Sunday, February 02, 2003

Here is something to, I hope, take your mind off the terrible event of yesterday and the prospect of six more weeks of winter. It's the second of a bunch of stories that I will share with you over time. I don't know if they are any good or not, but I really enjoy writing them. So, without further fanfare....

Jack and The God Damned Wasps

Over the course of a year or so, Jack had added an addition to the driveway side of his house. It was about twelve feet wide and ran the length of the house, from front to back. It became his kitchen and dining area, with large windows that ran along the driveway, affording a commanding view of the privet hedge that separated Jack’s domain from “the neighbors”. The new room had a shed style roof that pitched down to the driveway, on which Jack had hung a rain gutter to keep the driveway from becoming a quagmire of wet cinders and dirt. (I’ll tell you about the cinder driveway some other time when I can summon the strength…). All was well over the course of the next winter, but when the warm weather came around again, there appeared some unwelcome tenants living up under the gutters… wasps. Every night when he came home from work, Jack would park his car in the shade of the new room, and when he got out of the car the wasps would hover out from under the gutters to have a look, and decided Jack was some sort of threat, so they would dive bomb his head while he ran, swatting, to the safety of the back door. This went on for a while, till he finally had enough of this daily swatting and sprinting business and he decided to do something about it.

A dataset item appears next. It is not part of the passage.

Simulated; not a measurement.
{"series": "Ions by the loss of OH from InF₃₋ₙ(OH)ₙ, in the gas", "what_changes": "the number of F ligands that OH replaces, n", "about": "These values are gathered from the members' own records, and the series may have further members that aren't given here. A pair of members is compared in the methods that have both. The methods disagree on it if two put it in opposite orders, each by more than any stated margin, and it's otherwise too close to tell if one is within that margin. Signs are counted likewise. A percentage is null where the mean size is within the margin. Agreement between methods doesn't show that they're right.", "quantities": [{"quantity": "the threshold at 0 K of dissociative attachment, with the electron on what is lost, in eV", "methods_and_checks": ["A threshold is the least energy that an electron has to bring for the parts at rest, with no barrier or resonance calculated, and a negative one means that the step gives out energy. Single points in PySCF, in a triple-zeta basis with diffuse functions (quadruple zeta for CCSD(T)), on ωB97X-D3(BJ) structures, with a shared spin–orbit shift and, unless the value is vertical, zero-point energy. A member may never have been made. Thresholds of attachment aren't checked against measurements."], "members": [{"member": "e⁻ + InF2(OH) → InF2 + OH⁻", "ωB97M-V": 1.69, "PBE0-D3(BJ)": 1.66, "r²SCAN-D4": 1.63, "B2GP-PLYP-D3(BJ)": 1.64, "CCSD(T)": 1.72}, {"member": "e⁻ + InF(OH)2 → InF(OH) + OH⁻", "ωB97M-V": 1.77, "PBE0-D3(BJ)": 1.73, "r²SCAN-D4": 1.68, "B2GP-PLYP-D3(BJ)": 1.71, "CCSD(T)": 1.78}, {"member": "e⁻ + In(OH)3 → In(OH)2 + OH⁻", "ωB97M-V": 1.82, "PBE0-D3(BJ)": 1.76, "r²SCAN-D4": 1.7, "B2GP-PLYP-D3(BJ)": 1.75, "CCSD(T)": 1.83}], "agreement": {"margin": 0.05, "all methods": {"on_each_member's_sign": {"agree": 3, "disagree": 0}, "on_each_pair's_order": {"agree": 1, "disagree": 0, "too_close_to_tell": 2}}, "PBE0-D3(BJ) against ωB97M-V": {"on_each_member's_sign": {"agree": 3, "disagree": 0}, "on_each_pair's_order": {"agree": 2, "disagree": 0, "too_close_to_tell": 1}, "mean_difference": -0.0433, "mean_absolute_difference_as_percent_of_the_mean_size": 2.5, "mean_absolute_difference_in_changes_between_members_as_percent_of_their_mean_size": 23.1}, "r²SCAN-D4 against ωB97M-V": {"on_each_member's_sign": {"agree": 3, "disagree": 0}, "on_each_pair's_order": {"agree": 1, "disagree": 0, "too_close_to_tell": 2}, "mean_difference": -0.09, "mean_absolute_difference_as_percent_of_the_mean_size": 5.1, "mean_absolute_difference_in_changes_between_members_as_percent_of_their_mean_size": 46.2}, "B2GP-PLYP-D3(BJ) against ωB97M-V": {"on_each_member's_sign": {"agree": 3, "disagree": 0}, "on_each_pair's_order": {"agree": 2, "disagree": 0, "too_close_to_tell": 1}, "mean_difference": -0.06, "mean_absolute_difference_as_percent_of_the_mean_size": 3.4, "mean_absolute_difference_in_changes_between_members_as_percent_of_their_mean_size": 15.4}, "CCSD(T) against ωB97M-V": {"on_each_member's_sign": {"agree": 3, "disagree": 0}, "on_each_pair's_order": {"agree": 2, "disagree": 0, "too_close_to_tell": 1}, "mean_difference": 0.0167, "mean_absolute_difference_as_percent_of_the_mean_size": 0.9, "mean_absolute_difference_in_changes_between_members_as_percent_of_their_mean_size": 15.4}}}, {"quantity": "the threshold at 0 K of dissociative ionisation, in eV", "methods_and_checks": ["A threshold is the least energy that an electron has to bring for the parts at rest, with no barrier or resonance calculated, and a negative one means that the step gives out energy. Single points in PySCF, in a triple-zeta basis with diffuse functions (quadruple zeta for CCSD(T)), on ωB97X-D3(BJ) structures, with a shared spin–orbit shift and, unless the value is vertical, zero-point energy. A member may never have been made. The check that follows covers only the members that are marked as within it. On 16 measured thresholds of dissociative ionisation (of halomethanes, three hydrides and three carbonyls), ωB97M-V is off by a mean of 0.25 eV (2.1%), which passes the limit of 3% that was set beforehand, as do its trends."], "members": [{"member": "e⁻ + InF2(OH) → InF2⁺ + OH + 2 e⁻", "ωB97M-V": 12.39, "PBE0-D3(BJ)": 12.28, "r²SCAN-D4": 12.33, "B2GP-PLYP-D3(BJ)": 12.43, "CCSD(T)": 12.5}, {"member": "e⁻ + InF(OH)2 → InF(OH)⁺ + OH + 2 e⁻", "ωB97M-V": 11.79, "PBE0-D3(BJ)": 11.66, "r²SCAN-D4": 11.72, "B2GP-PLYP-D3(BJ)": 11.8, "CCSD(T)": 11.89}, {"member": "e⁻ + In(OH)3 → In(OH)2⁺ + OH + 2 e⁻", "ωB97M-V": 11.21, "PBE0-D3(BJ)": 11.06, "r²SCAN-D4": 11.12, "B2GP-PLYP-D3(BJ)": 11.2, "CCSD(T)": 11.32}], "agreement": {"margin": 0.05, "all methods": {"on_each_member's_sign": {"agree": 3, "disagree": 0}, "on_each_pair's_order": {"agree": 3, "disagree": 0}}, "PBE0-D3(BJ) against ωB97M-V": {"on_each_member's_sign": {"agree": 3, "disagree": 0}, "on_each_pair's_order": {"agree": 3, "disagree": 0}, "mean_difference": -0.13, "mean_absolute_difference_as_percent_of_the_mean_size": 1.1, "mean_absolute_difference_in_changes_between_members_as_percent_of_their_mean_size": 3.4}, "r²SCAN-D4 against ωB97M-V": {"on_each_member's_sign": {"agree": 3, "disagree": 0}, "on_each_pair's_order": {"agree": 3, "disagree": 0}, "mean_difference": -0.0733, "mean_absolute_difference_as_percent_of_the_mean_size": 0.6, "mean_absolute_difference_in_changes_between_members_as_percent_of_their_mean_size": 2.5}, "B2GP-PLYP-D3(BJ) against ωB97M-V": {"on_each_member's_sign": {"agree": 3, "disagree": 0}, "on_each_pair's_order": {"agree": 3, "disagree": 0}, "mean_difference": 0.0133, "mean_absolute_difference_as_percent_of_the_mean_size": 0.2, "mean_absolute_difference_in_changes_between_members_as_percent_of_their_mean_size": 4.2}, "CCSD(T) against ωB97M-V": {"on_each_member's_sign": {"agree": 3, "disagree": 0}, "on_each_pair's_order": {"agree": 3, "disagree": 0}, "mean_difference": 0.107, "mean_absolute_difference_as_percent_of_the_mean_size": 0.9, "mean_absolute_difference_in_changes_between_members_as_percent_of_their_mean_size": 0.8}}}, {"quantity": "the threshold at 0 K of dissociative attachment, with the electron on what remains, in eV", "methods_and_checks": ["A threshold is the least energy that an electron has to bring for the parts at rest, with no barrier or resonance calculated, and a negative one means that the step gives out energy. Single points in PySCF, in a triple-zeta basis with diffuse functions (quadruple zeta for CCSD(T)), on ωB97X-D3(BJ) structures, with a shared spin–orbit shift and, unless the value is vertical, zero-point energy. A member may never have been made. Thresholds of attachment aren't checked against measurements."], "members": [{"member": "e⁻ + InF2(OH) → InF2⁻ + OH", "ωB97M-V": 0.23, "PBE0-D3(BJ)": 0.17, "r²SCAN-D4": 0.21, "B2GP-PLYP-D3(BJ)": 0.17, "CCSD(T)": 0.28}, {"member": "e⁻ + InF(OH)2 → InF(OH)⁻ + OH", "ωB97M-V": 0.67, "PBE0-D3(BJ)": 0.63, "r²SCAN-D4": 0.63, "B2GP-PLYP-D3(BJ)": 0.62, "CCSD(T)": 0.71}, {"member": "e⁻ + In(OH)3 → In(OH)2⁻ + OH", "ωB97M-V": 1.12, "PBE0-D3(BJ)": 1.07, "r²SCAN-D4": 1.05, "B2GP-PLYP-D3(BJ)": 1.07, "CCSD(T)": 1.14}], "agreement": {"margin": 0.05, "all methods": {"on_each_member's_sign": {"agree": 3, "disagree": 0}, "on_each_pair's_order": {"agree": 3, "disagree": 0}}, "PBE0-D3(BJ) against ωB97M-V": {"on_each_member's_sign": {"agree": 3, "disagree": 0}, "on_each_pair's_order": {"agree": 3, "disagree": 0}, "mean_difference": -0.05, "mean_absolute_difference_as_percent_of_the_mean_size": 7.4, "mean_absolute_difference_in_changes_between_members_as_percent_of_their_mean_size": 2.2}, "r²SCAN-D4 against ωB97M-V": {"on_each_member's_sign": {"agree": 3, "disagree": 0}, "on_each_pair's_order": {"agree": 3, "disagree": 0}, "mean_difference": -0.0433, "mean_absolute_difference_as_percent_of_the_mean_size": 6.4, "mean_absolute_difference_in_changes_between_members_as_percent_of_their_mean_size": 5.6}, "B2GP-PLYP-D3(BJ) against ωB97M-V": {"on_each_member's_sign": {"agree": 3, "disagree": 0}, "on_each_pair's_order": {"agree": 3, "disagree": 0}, "mean_difference": -0.0533, "mean_absolute_difference_as_percent_of_the_mean_size": 7.9, "mean_absolute_difference_in_changes_between_members_as_percent_of_their_mean_size": 1.1}, "CCSD(T) against ωB97M-V": {"on_each_member's_sign": {"agree": 3, "disagree": 0}, "on_each_pair's_order": {"agree": 3, "disagree": 0}, "mean_difference": 0.0367, "mean_absolute_difference_as_percent_of_the_mean_size": 5.4, "mean_absolute_difference_in_changes_between_members_as_percent_of_their_mean_size": 3.4}}}]}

I was mooching around the vacant lot across the street from Jack’s house early one Saturday morning, kicking around in the waist high weeds looking for box turtles. I looked up from the hunt and saw him standing in the driveway. He had on heavy wool pants, which were tucked into a pair of winter boots, the black rubber kind with the snap clasps on them. You know the kind of boots I’m talking about, don’t you? We all had them as kids, for trucking around in the snow, the clasps getting full of snow and freezing shut so you had to pry them open to get them off… anyway, over the boots and pants he was wearing a heavy red and black plaid hunting jacket, heavy leather gloves with gauntlets going half way up his forearms, and, to top it off, one of those Yukon hats, with the built in ear muffs, which were down and tied fast under his chin. Not a bad outfit for exploring the frozen wastes in winter, but it was late June and this was tempting heat stroke, at the least. I decided to stop worrying the box turtles for a while and mosey over to see what this was all about.
“Jack, what are you all done up for?” I asked as I met up with him. He was setting a ladder up against the side of the house and he turned to me and said,
“I’ve had it with those God damned wasps. They chase me into the house every night and I’m fed up with it. One of these days one of the God damned things is going to sting me.”
“What are you going to do, Jack, smoke them out” I asked.
“Nope”, he said, reaching into the right pocket of his coat and extracting a tall white aerosol can. “I got a can of God damned wasp killer. I’m going to squirt the God damned things and to hell with them.”
“Well, that sounds like it should work. Have you ever used that stuff before?”
“No, but the guy at the hardware store said it will kill them in one shot, so I’m going to give them a squirt and that’s that.”
“Ok… but you know, I think I’ll watch this from across the street.”
I turned to walk back out of his driveway as he started to climb the ladder. What happened next, I can only imagine, because all I heard was,
“JESUS CHRIST!!!”
followed by a loud thud. By the time I turned around, all I got to see was Jack sprawled on his back in the driveway, his wooden ladder laying on top of him and the can of God damned wasp killer spinning in the cinders a few feet away, sending up a little dust devil in the late morning heat. I ran back to him and helped him crawl out from under the ladder. It was then I got a good look at his face. One of the wasps must have decided to fend off the lethal squirt with a preemptive strike and had flown up under his glasses and stung him under his left eye. It was already swollen up like a bright red walnut.
“Are you ok, Jack?” I asked.
All he did was get to his feet, kick the ladder out of his way and start walking to his back door. He paused a minute to look at the can of God damned wasp killer lying at his feet. His whole body shivered like he had a chill and he just walked by and went inside. I didn’t see anymore of him that day.
I picked up the ladder and put it in his garage and then picked up the can of God damned wasp killer and set it on his back porch. I went back across the street to see if any box turtles were to be had and that was pretty much that.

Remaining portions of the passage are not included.